The Queen (Applicant)

John Aitchison (Respondent)

Representation:

Counsel

Mr T Hickey (Applicant)

Mr J Lawton (Respondent)

Solicitors

ACT Director of Public Prosecutions (Applicant)

Ben Aulich & Associates (Respondent)

File Number:

SCC 291 of 2016

ELKAIM J:

  1. On 12 September 2017, I dealt with an application by the Crown to adduce tendency evidence in the trial of the respondent. The trial was due to commence in November 2017. I granted the Crown leave to adduce evidence of the charged acts as tendency evidence. The permission extended to the use of the evidence in each individual count to support every other count in the indictment (R v Aitchison [2017] ACTSC 260).
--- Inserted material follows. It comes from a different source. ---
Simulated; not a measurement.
{"fragment": "Rh(cyclo[CCH2CH2CHCHCH2CH2CH])", "formula": "RhC8H11", "face": "Rh(211)", "about": "Part of a network of reactions for the thermal atomic layer deposition of Rh on itself. The slab was cut from the crystal at rev-vdW-DF2's lattice (a = 3.811 Å), and is 8.4 Å thick, with its lowest 50% of atoms held. It has (111) terraces three atoms wide, between (100) steps. In rev-vdW-DF2's tests of this slab with Cl, CO and an adatom, a finer k-mesh than the energies' moved an energy of adsorption by up to 0.02 eV (1.3%), a wider cell (where the site was the same) by 0.006 eV (0.4%), and more held layers by 0.03 eV (1.7%), where the percentages are of those energies' mean size. The clean slab has no moment in rev-vdW-DF2, but r²SCAN+rVV10 has a magnetic state that is 2 meV an atom lower, which isn't used.", "method": "Plane-wave PAW DFT. rev-vdW-DF2 made the structures and vibrations, from starts that learned potentials proposed, and r²SCAN+rVV10, optB88-vdW and RPBE are single points on those structures. optB88-vdW is close kin to rev-vdW-DF2, so their agreement shows little, and RPBE has no dispersion, so it binds large fragments too weakly. A star marks what is adsorbed. Each fragment is alone in its cell on a clean face, where a film that grows is crowded and rough. Energies are electronic, with no zero-point energy unless they say so. The slab is Rh72, with its lowest 36 atoms held, in a cell of 1.07 nm² by 27.5 Å, with a dipole correction. Its k-mesh is 2×2 shifted for structures and 3×3 for energies, which are extrapolated from a Gaussian smearing of 0.2 eV. Each energy had a search for lower electronic states. rev-vdW-DF2's also tested for a magnet, and the other methods have spin only where it found one. Free molecules and solids were relaxed in rev-vdW-DF2 too, in cells and meshes of their own, and each method has one cutoff for them and the slab. Atoms count as bonded within 1.22 times the sum of their covalent radii plus 0.1 Å, and hollows of different stacking aren't told apart.", "search": "The learned potential PET-MAD relaxed 112 starts, which were made by docking it at random sites. It then tried 96 changes to the lowest. Another learned potential relaxed 144 more starts. DFT relaxed 5 of the proposed structures.", "known_errors": ["Against 9 binding energies of H, O and small molecules on Ru, Rh and Ir, derived from measurements, the mean absolute error was 0.33 eV (29% of the mean size) in rev-vdW-DF2, 0.49 (43%) in r²SCAN+rVV10, 0.33 (29%) in optB88-vdW and 0.29 (25%) in RPBE. In rev-vdW-DF2, all of them were too strong. RPBE's error is mostly that of NH₃ and two alkanes, which it binds too weakly or not at all. In rev-vdW-DF2, 7 differences between them of over 0.2 eV (0.61 on average) were 25% off, and 100% had the right sign. So rev-vdW-DF2 missed our pass mark (0.2 eV and 25%, with differences under 50% off and 85% right in sign). Trends between faces are barely tested. No measured case had a halogen, a precursor or a large ligand, or was on Mo or a compound.", "In all 26 whole reactions that were checked against tabulated enthalpies (of metal halides, carbonyls and RuO₄), all four methods put the way from the gaseous precursor to the film too far uphill, by a mean 1.6 to 1.9 eV a molecule (47% to 57% of the mean size). Their spread doesn't show this error, and how it's shared among the steps is unknown.", "A random 75 early fragments were searched again, about three times as hard and from another seed. In rev-vdW-DF2 that found a state over 0.1 eV lower (3% of a mean formation energy) in 6 of them, by at most 0.8 eV. The larger ones among them had had about 50 to 65 starts on PET-MAD, where later ones have 112."], "first_starts_that_became_something_else_on_PET-MAD": {"Rh(cyclo[CCH2CH2CHCCH2CH2CH])* + H*": 2, "Rh(cyclo[CCH2CH2CCHCH2CH2CH])* + H*": 2, "Rh(CHCH2CH2CHCCH2CH2CH)*": 1, "Rh([CH]1[CH2][CH2][CH][CH]2[CH2][CH2][C]12)*": 1, "others": 5}, "formation_energy_eV": {"reaction": "Rh(solid) + 8 CH4(g) → Rh(cyclo[CCH2CH2CHCHCH2CH2CH])* + 10.5 H2(g)", "rev-vdW-DF2": 6.0, "r²SCAN+rVV10": 6.66, "optB88-vdW": 6.0, "RPBE": 8.69, "range": "2.69 eV, 39% of their mean size (0.66 eV without RPBE)", "signs": "agree"}, "in_rev-vdW-DF2": {"bonded": "Rh to 5 Rh; C to 1 Rh", "bonds_to_the_slab_Å": {"Rh1–Rh(s)": [2.62, 2.62, 2.71, 2.72, 2.73], "C2–Rh(s)": [2.01]}, "own_bonds_Å": {"Rh1–C2": 2.1, "Rh1–C3": 2.18, "C2–C3": 1.42, "C3–C5": 1.51, "C5–C8": 1.54, "Rh1–C11": 2.18, "C8–C11": 1.52, "Rh1–C13": 2.18, "C11–C13": 1.41, "C13–C15": 1.52, "C2–C18": 1.52, "C15–C18": 1.55}, "bader_charge_e": 0.1, "bader_charges_e": {"Rh1": 0.25, "C2": -0.21, "C3": -0.09, "C5": 0.05, "C8": 0.05, "C11": -0.09, "C13": -0.09, "C15": 0.04, "C18": 0.04}, "work_function_eV": {"clean": 5.15, "with_it": 4.22}, "d_band_centre_of_the_bonded_atoms_when_clean_eV": -1.76, "largest_move_of_a_slab_atom_Å": 0.11, "wavenumbers_cm-1": "57 74 76 110 130 150 183 193 246 275 311 349 362 414 462 516 536 662 668 756 771 783 825 846 852 866 930 955 964 996 1039 1064 1133 1156 1170 1188 1200 1242 1264 1282 1304 1307 1345 1374 1403 1417 1426 1447 1454 2864 2891 2900 2933 2942 2948 2953 2972 2983 2991 3032", "poses_and_their_eV_above_it_on_the_structures_mesh": [["Rh to 5 Rh; C to 1 Rh", 0.0], ["Rh to 5 Rh; C to 1 Rh", 0.02], ["Rh to 5 Rh; C to 1 Rh", 0.17], ["Rh to 5 Rh; C to 1 Rh (×2)", 0.18], ["Rh to 5 Rh; C to 1 Rh (×2); H to 1 Rh", 0.2]], "structure_Å": "Rh1 0.00 0.00 0.85; C2 0.22 -1.83 1.87; C3 1.47 -1.16 1.97; H4 2.26 -1.44 1.26; C5 1.95 -0.39 3.18; H6 2.80 0.23 2.84; H7 2.37 -1.08 3.94; C8 0.87 0.52 3.79; H9 0.32 -0.02 4.58; H10 1.35 1.38 4.28; C11 -0.13 1.03 2.76; H12 -0.06 2.10 2.51; C13 -1.37 0.40 2.50; H14 -2.19 1.04 2.14; C15 -1.80 -0.92 3.11; H16 -2.15 -0.77 4.15; H17 -2.69 -1.27 2.55; C18 -0.71 -2.02 3.06; H19 -0.11 -2.03 3.98; H20 -1.20 -3.00 2.99; Rh(s) 1.06 -0.80 -1.41; Rh(s) -1.04 0.93 -1.37; Rh(s) 1.41 1.75 -0.67; Rh(s) -2.47 -0.82 0.01; Rh(s) -0.35 -2.59 0.10"}, "run_times": ["a search for a fragment's poses with the learned potential PET-MAD (92 atoms): 701 s on 16 vCPUs (AMD EPYC).", "relaxations with a learned potential, and not DFT (92 atoms): 27 s on one shared H100.", "rev-vdW-DF2 relaxation of a slab, 6 runs (72 to 92 atoms): 34 to 607 s each on 16 vCPUs (AMD EPYC, Intel Xeon).", "rev-vdW-DF2 single point on a slab, with a search for lower electronic states, 3 runs (72 to 92 atoms): 21 to 1,771 s each on 16 vCPUs (AMD EPYC, Intel Xeon).", "r²SCAN+rVV10 single point on a slab, with a search for lower electronic states, 2 runs (72 to 92 atoms): 139 to 466 s each on 16 vCPUs (AMD EPYC, Intel Xeon).", "optB88-vdW single point on a slab, with a search for lower electronic states, 2 runs (72 to 92 atoms): 38 to 87 s each on 16 vCPUs (AMD EPYC).", "RPBE single point on a slab, with a search for lower electronic states, 2 runs (72 to 92 atoms): 29 to 64 s each on 16 vCPUs (AMD EPYC).", "rev-vdW-DF2 force constants of an adsorbate by finite differences in the DFT code, 4 runs (92 atoms): 532 to 811 s each on 16 vCPUs (AMD EPYC, Intel Xeon)."]}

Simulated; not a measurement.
{"formula": "C16H16S8", "space_group": "P2_1/c", "property": "orbital make-up of the electronic states", "method": {"name": "r²SCAN+rVV10, with Löwdin's projections of the states", "program": "our DFT code", "known_error": "In our tests on 61 crystals, our DFT code and VASP agreed within 0.05 eV on a centre and 1 point on a share nine times in ten, but another choice of orbitals often changes a share by 10 to 60% of itself, and typically moves a centre by 0.1 eV, or by 0.3 for an early metal's d and 0.7 for a metal's p."}, "notes": ["Our DFT code projects the states on free atoms' orbitals, made orthogonal by Löwdin's method, and our own script averages over energy, so counts and shares are approximate.", "A shell's centre is the mean energy of the middle 80% of its filled states, over all its element's atoms, and its marks are the means around their 10% and 90% points. Its count includes its share of the bonds, so a formally empty shell has one too.", "Energies are from the valence-band top, and states are counted down to −12 eV, or −17 for C 2p and S 3p. A shell may have gaps between its marks, so its centre is a mean and needn't be a level. Weight in a distant band can pull a mark far out, and the centre too.", "The shares of the highest filled and the lowest empty state are means over any states that are degenerate with them. Those within 0.3 eV can differ, since a flatter band nearby can outweigh that state.", "The rest of the states lies in shells that aren't named, such as most elements' outer s, or in no orbital, as between the atoms.", "The remaining notes are on the crystal's structure and ground state.", "In a crystal of molecules, the gap in r²SCAN+rVV10 was typically 35 to 45% narrower than by G₀W₀ in our tests."], "values": {"filled_shells": {"C 2p": {"electrons_per_atom": 3.2, "centre_eV": null, "lower_mark_eV": null, "upper_mark_eV": -1.1}, "H 1s": {"electrons_per_atom": 0.7, "centre_eV": -5.92, "lower_mark_eV": -10.7, "upper_mark_eV": -3.3}, "S 3p": {"electrons_per_atom": 4.0, "centre_eV": -3.71, "lower_mark_eV": -8.9, "upper_mark_eV": -0.4}}, "shares_within_0.3_eV_of_the_valence_band_top_percent": {"S 3p": 53, "C 2p": 42, "H 1s": 1, "the rest": 3}, "shares_within_0.3_eV_of_the_conduction_band_bottom_percent": {"C 2p": 52, "S 3p": 22, "H 1s": 3, "the rest": 23}, "shares_of_the_highest_filled_state_percent": {"S 3p": 54, "C 2p": 43, "H 1s": 1, "the rest": 3}, "shares_of_the_lowest_empty_state_percent": {"C 2p": 53, "S 3p": 20, "H 1s": 4, "the rest": 24}}, "structure": {"cell": {"a": 11.426, "b": 9.074, "c": 10.096, "beta": 100.69}, "sites": [["C", "4e", 0.0577, 0.0199, 0.3299], ["C", "4e", 0.1122, 0.017, 0.8997], ["C", "4e", 0.1336, 0.5382, 0.9156], ["C", "4e", 0.2058, 0.107, 0.8482], ["C", "4e", 0.3636, 0.0704, 0.0799], ["C", "4e", 0.3675, 0.5989, 0.946], ["C", "4e", 0.3698, 0.7171, 0.8416], ["C", "4e", 0.4127, 0.5327, 0.6465], ["H", "4e", 0.0449, 0.0871, 0.9315], ["H", "4e", 0.1534, 0.5517, 0.4847], ["H", "4e", 0.1669, 0.1913, 0.776], ["H", "4e", 0.2656, 0.0391, 0.8015], ["H", "4e", 0.2835, 0.7289, 0.7749], ["H", "4e", 0.3621, 0.011, 0.4016], ["H", "4e", 0.3981, 0.6767, 0.3874], ["H", "4e", 0.4447, 0.6058, 0.0273], ["S", "4e", 0.0376, 0.6184, 0.2779], ["S", "4e", 0.2379, 0.6177, 0.0281], ["S", "4e", 0.2957, 0.2082, 0.9892], ["S", "4e", 0.4791, 0.6734, 0.7343]], "relaxed_in": "r²SCAN+rVV10", "starting_structure": "a measured one from the Crystallography Open Database"}, "ground_state": {"method": "r²SCAN+rVV10", "program": "our DFT code", "energy_above_hull_meV_per_atom": 331, "magnetic_order": "none"}, "notes_on_the_results": {"notes": ["Part of C 2p lies far down, among the s bands, which pull its lower mark down to −12.3 eV, and can pull its centre too, which comes out at −5.42 eV, so neither is given as a value."]}, "run_times": {"this_property": ["Our DFT code, r²SCAN+rVV10 single point with density of states (80 atoms, 3×3×3 k-mesh, 180-point k-mesh for the density of states): 3.6 min on 16 vCPUs (Intel Xeon)."]}}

  1. Unfortunately, the trial was not reached. It has been relisted to commence in April 2018.

  1. On 9 February 2018, the Crown filed a further application seeking leave to adduce evidence in relation to a further 12 incidents to prove that the respondent had a certain tendency. The incidents are set out in the Further Notice to Adduce Tendency Evidence, dated 8 February 2018. The additional 12 incidents do not relate to the complainant named in the indictment.
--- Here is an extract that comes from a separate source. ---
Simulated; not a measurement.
{"formula": "Al2SiO5", "space_group": "Pnma", "property": "infrared spectrum", "method": {"name": "r²SCAN, from the harmonic vibrations at Γ and the Born charges", "program": "dft", "known_error": "In our tests of r²SCAN on 200 measured infrared and Raman lines of 41 crystals, half of the frequencies were within 1.6% and nine in ten within 7%, soft ones worst, but no intensity was compared with a measurement."}, "notes": ["By symmetry, the optical modes are 13Ag + 8B1g + 13B2g + 8B3g, seen in Raman spectra alone; 15B1u + 10B2u + 15B3u, seen in infrared spectra alone; and 11Au, seen in neither.", "The lines are at their harmonic, transverse frequencies. Stability away from Γ wasn't calculated. Only some are described one by one, mostly the strongest. Intensities are areas, averaged over directions and for a mole of the formula as it's written. A relative one has the largest as 100. Brackets give the direction of the field that is absorbed. Only the main shares of the kinetic energy are given. A line with no motion named may still stretch bonds.", "The remaining notes are on the crystal's structure and ground state.", "The gap in r²SCAN is typically 20 to 30% too narrow, by our tests."], "caution": "Some of these results are doubtful; see the notes after them.", "values": {"infrared_active_lines": 40, "strongest_line_cm-1": 561, "its_intensity_km_per_mol": 784, "total_intensity_km_per_mol": 6204, "highest_polar_longitudinal_frequency_cm-1": 1233, "lines": [{"frequency_cm-1": 115, "symmetry": "B1u (∥ c)", "relative_intensity": 0, "raman_active": false, "kinetic_energy": "O 65%, Al 20%"}, {"frequency_cm-1": 424, "symmetry": "B1u (∥ c)", "relative_intensity": 64, "raman_active": false, "kinetic_energy": "O 71%, Al 24%"}, {"frequency_cm-1": 437, "symmetry": "B3u (∥ a)", "relative_intensity": 60, "raman_active": false, "kinetic_energy": "O 62%, Al 26%"}, {"frequency_cm-1": 438, "symmetry": "B3u (∥ a)", "relative_intensity": 48, "raman_active": false, "kinetic_energy": "Al 71%, O 23%"}, {"frequency_cm-1": 561, "symmetry": "B2u (∥ b)", "relative_intensity": 100, "raman_active": false, "kinetic_energy": "O 61%, Al 33%"}, {"frequency_cm-1": 689, "symmetry": "B2u (∥ b)", "relative_intensity": 33, "raman_active": false, "kinetic_energy": "Al 51%, O 41%"}, {"frequency_cm-1": 815, "symmetry": "B1u (∥ c)", "relative_intensity": 96, "raman_active": false, "kinetic_energy": "O 78%, Al 20%"}, {"frequency_cm-1": 900, "symmetry": "B2u (∥ b)", "relative_intensity": 89, "raman_active": false, "kinetic_energy": "O 56%, Si 43%", "motion": "stretches Si–O"}, {"frequency_cm-1": 1171, "symmetry": "B3u (∥ a)", "relative_intensity": 59, "raman_active": false, "kinetic_energy": "O 77%, Si 17%", "motion": "stretches Si–O"}, {"frequency_cm-1": 1179, "symmetry": "B1u (∥ c)", "relative_intensity": 34, "raman_active": false, "kinetic_energy": "O 76%, Si 19%", "motion": "stretches Si–O"}], "all_absorbing_lines_cm-1": [115, 150, 190, 195, 260, 276, 297, 301, 321, 327, 337, 340, 347, 374, 397, 424, 437, 438, 486, 505, 523, 547, 561, 604, 608, 615, 629, 633, 689, 714, 731, 815, 820, 885, 900, 901, 954, 956, 1171, 1179], "their_relative_intensities": [0, 0, 1, 11, 8, 0, 1, 0, 3, 12, 0, 1, 1, 5, 0, 64, 60, 48, 26, 17, 2, 2, 100, 0, 8, 11, 0, 0, 33, 0, 25, 96, 11, 28, 89, 8, 10, 17, 59, 34]}, "structure": {"cell": {"a": 7.68, "b": 5.766, "c": 7.5}, "sites": [["Al", "4a", 0, 0, 0], ["Al", "4c", 0.1548, 0.25, 0.3574], ["Si", "4c", 0.3403, 0.25, 0.8464], ["O", "4c", 0.0018, 0.25, 0.5231], ["O", "4c", 0.0665, 0.25, 0.143], ["O", "4c", 0.4091, 0.25, 0.6399], ["O", "8d", 0.2227, 0.0142, 0.8743]], "relaxed_in": "r²SCAN", "starting_structure": "a measured one from the Crystallography Open Database"}, "ground_state": {"method": "r²SCAN", "program": "dft", "energy_above_hull_meV_per_atom": 0, "magnetic_order": "none"}, "notes_on_the_results": {"notes": ["The second strongest line, at 815 cm⁻¹, is 96% as strong as the strongest, so a small error could make them change places.", "The Born charges, as means over directions and each element's atoms, are 2.94 for Al, 3.20 for Si and −1.82 for O."]}, "run_times": {"this_property": ["r²SCAN DFPT Γ-point phonons, permittivity and Born charges with their ground state (32 atoms, 36 k-points): 5.9 min on 16 vCPUs (AMD EPYC)."]}}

  1. By way of summary, I note the following:

(a)The 19 counts on the indictment relate to offences that allegedly occurred between 1987 and 1989.

(b)Incident 1 concerns an allegation that in 1970 the respondent committed unlawful sexual acts upon a brother and sister, aged 8 and 7 respectively, while at the children’s home.

(c)Incident 1 was the subject of charges in 1996. In July 1996, the respondent filed a summons seeking a stay of proceedings. On 31 October 1996, Higgins J, as he then was, ordered that the proceedings be permanently stayed (Aitchison v Director of Public Prosecutions (Unreported, Supreme Court of the ACT, Higgins J, 31 October 1996)).

(d)Incidents 2 and 3 relate to offences that occurred in about 1987 and 1988 involving a boy aged 8 to 9. These incidents were the subject of charges in the Australian Capital Territory. The respondent was convicted and sentenced for these offences.

(e)Incidents 4, 5, 6, 7 and 8 also involve the complainant in Incidents 2 and 3. These incidents were not the subject of criminal proceedings. They are alleged to have occurred in about 1990 and 1991.

(f)Incidents 9, 10, 11, 12, 13, 14 and 15 relate to the charged acts contained in the indictment, involving the complainant child. I granted the Crown leave to adduce evidence of these acts as tendency evidence on a previous occasion (R v Aitchison [2017] ACTSC 260).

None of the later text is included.